In May, 2017 Viacom commissioned him to paint three murals for a “One Night Only” tribute to Alec Baldwin that decorated the stage of the Apollo theater in NY for the Paramount TV presentation.
His historical pages were seen in the LA Times and Tablet magazine concerning the surprising origins of Memorial Day, Mothers Day, the first Jewish settlement in New York, etc.
As of 2018 Steve Brodner co-curated a political art show with Francis Di Tommaso for the SVA Gallery titled Art as Witness: Political Graphics 2016-18 about art in the Trump Era.
In addition to his editorial work, Steve Brodner is currently illustrating animation pieces for ABC Disney’s The Alec Baldwin Show.

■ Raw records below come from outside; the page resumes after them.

Simulation summary

crystal	space group	system	method	remark	result
CuGaSi₂Sr	I-4m2, No. 119	neutral Cᵢ, vs. pure elements, 25 atoms/cell	r²SCAN+D4	-	formation energy 2.1 eV
Ca₂Ni₃RhSb₄	P-4m2, No. 115	neutral Va_Sb (site 3 of 3), vs. pure elements, 30 atoms/cell	HSE06	doubtful: it includes the strain energy of another functional's geometry	formation energy 3.3 eV
Ca3N2	R-3c	(10-10) surface, 7.1 Å film	LDA	-	E_vac − E_CBM 0.9 eV
Hf2Mn3Ge	P63/mmc	(10-10) surface, 12.8 Å film	HISS	doubtful: it includes the strain energy of another functional's geometry	γ_surf 1.9 J m-2
AgMgO₆Se₂	C2/m, No. 12	neutral Oᵢ, 30 atoms per supercell	LDA	-	density of states within about 0.4 eV of the Fermi energy 0.204 states/eV per atom
Mo8Cr	I4/mmm	(110) surface, 13.1 Å film	HSEsol	doubtful: it includes the strain energy of another functional's geometry	γ_surf 3.4 J m-2
AgCo₂F₈Ni	-	(010)-oriented film, slab thickness of about 10 Å, indexed in the ordered cell, F atoms nearest the surface replaced with Br	HSE06	-	work function Φ 7.0 eV
InPd₈	I4/mmm, No. 139	(110)-oriented surface, t_film = 11.8 Å	HSE06	doubtful: it includes the strain energy of another functional's geometry	γ_surf 1.4 J m-2
cadmium silicon phosphide (CdSiP₂)	I-42d, No. 122	Cr_Cd, site fraction 1/10	r²SCAN	-	lattice parameter a 5.699 Å; c lattice constant 10.37 Å; ⟨dNN⟩ (dopant site, 4-fold coordination) 2.445 Å; ΔV/V (per-atom volumes) -0.932 %
Al₂PZr₆	P-62m, No. 189	(10-10)-oriented surface, t_film = 13.0 Å	LDA	-	work function Φ 3.9 eV
SeTeW	Pmmn, No. 59	P_Se, site fraction 1/8	r²SCAN+rVV10	-	substitutional energy 1.2 eV
Au₂NiZn₃	-	(101)-oriented film, roughly 9 angstroms thick, using the ordered phase's crystallographic axes	r²SCAN	-	work function Φ 4.3 eV
HfPd₂Sr	P4/mmm, No. 123	-	TM	-	density of states within about 0.2 eV of the Fermi energy 0.616 states/eV per atom; average Fermi velocity 4.541 10⁵ m/s
CoMg₂Sc₂	I4/mmm, No. 139	(101)-oriented surface, t_film = 12.3 Å	PBEsol+SOC	doubtful: it includes the strain energy of another functional's geometry	γ_surf 1.2 J m-2
Ag₂RuSc₃	P4/mmm, No. 123	-	HSE06	-	density of states within about 0.4 eV of the Fermi energy 0.491 states/eV per atom
barium gallate (BaGa₂O₄)	P6₃22, No. 182	-	r²SCAN	-	E_form -2.4 eV/atom
Cu₄Pt₅	I4/mmm, No. 139	-	PBEsol	-	lowest zone-center optical phonon frequency (negative if imaginary) 83.67 cm-1
iron(II) fluoride (FeF₂)	C2/m, No. 12	(110)-oriented surface, t_film = 9.2 Å	WC	not the ground state; doubtful: it includes the strain energy of another functional's geometry	γ_surf 0.4 J m-2
Bi₂OS₂	Cmme, No. 67	As_S (4-fold site), site fraction 1/12	r²SCAN+D3(BJ)	doubtful	total spin moment ms of the cell 0.345 μB; maximum local spin moment 0.112 μB
La₂SbSe	P4/mmm, No. 123	neutral Va_La (next to 4 Sb and 2 Se), 32 atoms per supercell	r²SCAN	-	average displacement of first-nearest-neighbor atoms away from the defect site -0.007 Å; maximum change in position of a host atom 0.098 Å
AgO₈ScTe₂	Cmmm, No. 65	(010)-oriented surface, t_film = 7.1 Å	PBEsol	-	work function Φ 5.9 eV
VWTaC3	P3m1	(11-20) surface, 4.6 Å film	r²SCAN	-	mean nearest-neighbour distance 2.074 Å; film thickness (nucleus to nucleus) 3.252 Å; minimum interatomic distance 1.979 Å
AgTe₂Tl₃	P2₁/c, No. 14	neutral Te_Ag, vs. pure elements, 24 atoms/cell	r²SCAN	-	formation energy 1.0 eV
Al₃RhSc₃Sn₂	P-62m, No. 189	(10-10)-oriented surface, t_film = 18.0 Å	r²SCAN	-	mean nearest-neighbour distance 2.688 Å; film thickness (nucleus to nucleus) 16.47 Å; minimum interatomic distance 2.544 Å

Throughout his career Steve Brodner expanded his illustration boundaries by originating, writing, editing and designing his own articles for publication.
Awards
Over 30 years he has won numerous awards from the Society of Illustrators, Art Directors Club, the Society of Publication Designers, the Society of Newspaper Designers, American Illustration, Communication Arts.
The 2000 Aronson Award for Social Justice Journalism, Hunter College, NY.
2005 Society of Illustrators Hamilton King Award for best art in show at the Society of Illustrators, NY.
2007 Reuben Award from the National Cartoonists Society for Best Magazine Illustration of the Year.
2010 St. Gaudens Award for Alumni Achievement, The Cooper Union.
2010 Reuben Award from The National Cartoonists Society for Advertising.
2011 Gold medal, Editorial, Society of Illustrators
As An Educator
Brodner has kept a regular schedule of lecturing. Including appearances at MICA, SCAD, RISDE, California Center for the Arts etc. He has taught at the School of Visual Arts and the Fashion Institute of Technology since 1993. He was named one of “New York’s Leading Professors” by The NY Observer, 2015.
He currently lives in New York with his wife Cynthia Rose.
His daughter, Terry Brodner, is a children’s book author and illustrator.